§ **What is being asked**:
Up to and including the final line, please copy every line exactly, starting from the one that contains "MoW₂S₆, point defect" in the material below.

§ **Material for the task**:

Pb₆S₅Se (P-3m1), (10-10)-oriented surface, 10.9-Å-thick slab
functional: HSE06
ionization potential (IP): 5.1 eV

MgCl2, sheet
functional: PW91
ionization potential (IP): 8.3 eV

SnS₂ (I-42d), (110)-oriented surface, 7.6-Å-thick slab
functional: LDA
ionization potential (IP): 6.4 eV
observed: SnS2 (P-3m1): ionisation energy 6.44 eV (single crystal, 300 K, slight surface contamination, possible band bending, XPS)

hexagonal La₂O₃, (11-20)-oriented surface, 9.8-Å-thick slab
functional: r2SCAN
ionization potential (IP): 4.0 eV

anosovite-type Ta₃N₅, (001)-oriented surface, 5.1-Å-thick slab
functional: PBEsol
ionization potential (IP): 5.2 eV
observed: Ta3N5 (orthorhombic, Cmcm): ionisation energy 6.2 eV (nanostructure, UPS)

CuGaSeTe (Cc), (010)-oriented surface, 12.3-Å-thick slab
functional: PBE
ionization potential (IP): 4.8 eV

Bi₂O₂Se (I4/mmm), (101)-oriented surface, 11.1-Å-thick slab
functional: HSE06@PBE
ionization potential (IP): 5.1 eV
observed: Bi2O2Se (I4/mmm): ionisation energy 5.1 eV (n-type, valence band level)

Ba₂PdO₃ (Immm), (100)-oriented surface, 3.9-Å-thick slab
functional: PBE
ionization potential (IP): 1.7 eV

BPC₂ (P222₁), (110)-oriented surface, 5.7-Å-thick slab
functional: PBEsol
ionization potential (IP): 4.8 eV

ZrSnS4 (C2/m), sheet, 1 layer
functional: LDA
ionization potential (IP): 6.5 eV

β-V₂O₅, two-dimensional structure, number of layers: 2
functional: PBE+D3(BJ)
ionization potential (IP): 8.7 eV

InAlN2 (P3m1), (11-20) surface, 9.9 Å film
functional: PBE
ionization potential (IP): 5.3 eV

MgZnO2 (P3m1), (11-20) surface, 6.5 Å film
functional: PBE0@PBE
ionization potential (IP): 7.7 eV

ordered Ge₀.₅SiSn₀.₅C (I-4m2), (100)-oriented surface, 3.5-Å-thick slab
functional: r2SCAN
ionization potential (IP): 4.1 eV

CdI2-type HfS₂, two-dimensional structure, number of layers: 3
functional: HSE06@PBE
ionization potential (IP): 6.9 eV

InSb, (10-10) film, about 12 Å thick
functional: r2SCAN
ionization potential (IP): 4.7 eV

Ga5P2As3 (R3m), (11-20) surface, 6.0 Å film
functional: LDA
ionization potential (IP): 5.3 eV

InGaAlAs₃ (P3m1), (11-20)-oriented surface, 8.2-Å-thick slab
functional: PBE
ionization potential (IP): 5.0 eV

BaSb2O6 (P-31m), (11-20) surface, 8.1 Å film
functional: PBE
ionization potential (IP): 6.9 eV

BiSbTe₃, point defect Bi(Sb) (q = 0) in a sheet, 20-atom simulation cell
functional: r2SCAN
ionization potential (IP): 5.4 eV

romarchite (SnO), two-dimensional structure, 1-layer slab
functional: PBE+D3(BJ)
ionization potential (IP): 5.4 eV
observed: SnO (P4/nmm): ionisation energy 4.65 eV (film, p-type, measured in air, photoelectron spectroscopy in air)

w-BN, (10-10)-oriented surface, 4.4-Å-thick slab
functional: PBEsol
ionization potential (IP): 5.8 eV

rhombohedral Al4C3 (R-3m), (11-20) surface, 8.3 Å film
functional: PBEsol
ionization potential (IP): 4.8 eV

wurtzite SiC, (11-20)-oriented surface, d_slab = 9.3 Å, hydrogen termination
functional: r2SCAN+D3(BJ)
ionization potential (IP): 5.3 eV

theta-Al₂O₃, (100)-oriented surface, 11.5-Å-thick slab
functional: PBEsol
ionization potential (IP): 7.0 eV

rutile-type SiO₂, (110)-oriented surface, 8.9-Å-thick slab
functional: r2SCAN
ionization potential (IP): 8.1 eV
observed: SiO2 (amorphous): ionisation energy 9.4 eV

beta-NaAlO₂, (010)-oriented surface, 7.1-Å-thick slab
functional: AM05
ionization potential (IP): 5.6 eV

ordered Cs₀.₅Li₀.₅Br (P4/nmm), (100)-oriented surface, 10.5-Å-thick slab
functional: HSE06@PBE
ionization potential (IP): 6.9 eV

SnO₂, film with its surfaces parallel to the (100) planes, with a thickness of about 12 Å
functional: r2SCAN
ionization potential (IP): 8.5 eV

Ga₂S₃ (Imm2), (100)-oriented surface, 9.1-Å-thick slab
functional: PW91
ionization potential (IP): 6.0 eV

MoW₂S₆, point defect S(Mo) (q = 0) in a sheet, 36-atom simulation cell
functional: PBE
ionization potential (IP): 5.2 eV

GeBi₂Te₄ (R3m), two-dimensional structure, 1-layer slab
functional: HSE06
remark: doubtful
ionization potential (IP): 5.5 eV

§ **Written answer**:
MoW₂S₆, point defect S(Mo) (q = 0) in a sheet, 36-atom simulation cell
functional: PBE
ionization potential (IP): 5.2 eV

GeBi₂Te₄ (R3m), two-dimensional structure, 1-layer slab
functional: HSE06
remark: doubtful
ionization potential (IP): 5.5 eV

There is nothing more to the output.